I also don't get the bit about this being a bad trade because the Tigers have lots of bad contracts?

This is a very good trade for the Tigers with the potential to be a great one, Christina Karl explained why far better than i can. A good trade can help all parties, but there's always something satisfying about declaring a winner and out of the blocks it has to be the Tigers.

I was really sad when it was announced because Granderson is possibly my faviurite Tiger, but that's just sentimenalism and it didn't last long.
Hi Joe--

You say "that Curtis Granderson is overrated" and "trading away Granderson is less costly than it seems", yet "this trade likely reduces the AL Central to three contenders next season". This seems inconsistent, unless you mean the three teams to be the White Sox, the Twins and the Tigers. Or you mean to say that the Tigers were competitive in the AL Central by one straw, and Grandy was the last straw. But that doesn't seem right either.

(By the way, since Grandy's stats are almost across the board identical to Grady Sizemore's, to be consistent it seems you're committed to saying Sizemore's overrated too.)
I've heard the Granderson is basically Sizemore comparison a few times now and I don't buy it.

First off, Sizemore is only 26 now and just entering his prime, while Granderson is 28 and at his prime.

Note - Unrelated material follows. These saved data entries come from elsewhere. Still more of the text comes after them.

Computed values

According to r²SCAN+rVV10, CoRhPtAl4 (C2/m, No. 12) has an average volume per atom of 14.0 A^3/atom.
According to vdW-DF-cx, a neutral Ta vacancy (V_Ta) (site 1 of 3) in Ta3MoSi2C6 (P3m1, No. 156) (48-atom cell, from the pure elements) (remark: doubtful: it includes the strain energy of another functional's geometry) has a formation enthalpy of 4.36 eV.
According to r²SCAN, a neutral Al vacancy (V_Al) in PtCu2Al (P4/mmm, No. 123) (32-atom cell) has an average displacement of first-nearest-neighbor atoms away from the defect site of -0.026 Å and a largest host-atom relaxation distance of 0.044 Å.
At the HSEsol level, Ni2V2O7 (C2/c) (remark: not the ground state) shows a calculated band gap of 3.29 eV.
At the r²SCAN level, the (001) surface of Hf2CuGe2 (C2/m) (8.6 Å film) shows a surface formation energy of 1.81 J m⁻².
At the GGA-PBEsol level, a (100) surface slab of KAuBr3 (about 11 Å thick (on the ordered crystal's own axes)) shows a unit cell dimension a of 7.225 Å, a unit-cell parameter b of 8.054 Å, a mean nearest-neighbor separation of 2.630 Å and a distance between the outermost atomic planes of 10.55 Å.
At the SevenNet-0 (machine-learned potential) level, ordered CdAl0.75Ga0.25BiTe (R3m, No. 160) shows an incompressibility of 35 GPa.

Their triple slash lines do look similar, but where Sizemore is better is the important - OBP. He's got a .020 on Granderson, and a good 20 or more walks each year. And even with the similar triple slash lines, Sizemore has put those numbers up longer, he became a regular a year before Granderson and younger, he entered the league three years younger than Granderson did.
I think Tom Gorzellany and John Grabow came to the Cubs in the same trade and they were both used out of the pen initially.

Also, I still don't understand how this is a three-way trade. Aren't they basically two separate trades?
Kennedy makes it a three-way trade. He moved from the Yankees to the Tigers and then moved on to the D-Backs. Since no player went from the D-Backs to the Yankees, this is a three-way trade.
Just one further point... Curtis Granderson will now be overdrafted in pretty much every casual fantasy league this year. People will be talking about all the runs and RBIs he'll be getting, but there's a good chance he'll steal less (which will hurt his value).

I'll peg him at .270, 20HR, 15 SB with 100 R and 85 RBI with a .290 30HR 20 SB peak but I wouldn't grab him until the 7th round or so.
Why would he steal less?

Johnny Damon, older and less speedy, hitting out of the #2 spot stole 25, 27, 29 and 12(injuries) with the Yankees.

The Yankees run plenty. In fact, in 09 the Yanks stole 111 bases while the Tigers stole only 72.

I would predict a bump in Runs, HR, RBI and SB. In fact, given how bad Comerica was for him and how friendly Yankee Stadium will be, I could see 30-40 HRs (he did just hit 30 in Detroit). He could be a real fantasy monster. Im less confident in the AVG rebounding, as I think he's legitimately changed his approach some, giving up some contact for power.
Damon had a peak of 46 SB and broke 30 SB four times. He also was a leadoff man for most of that and notionally, his "job" was to get in scoring position via steal (or hit).

Granderson never stole more than 26 and never got on base with the regularity Damon did. He also won't be the leadoff hitter so he might feel more content to let other people drive him in instead of stealing.

Granderson's never hit 40 home runs and has only hit 30 HR once. Changing parks won't spike his home run rate by 10... Even with the home park factor, I doubt he'd break 40. I'd love to see HitTrax look at it though. I wonder how much work it would be to take a hitter's spraychart in Comerica and see which hits would still be home runs in the new Yankee Stadium.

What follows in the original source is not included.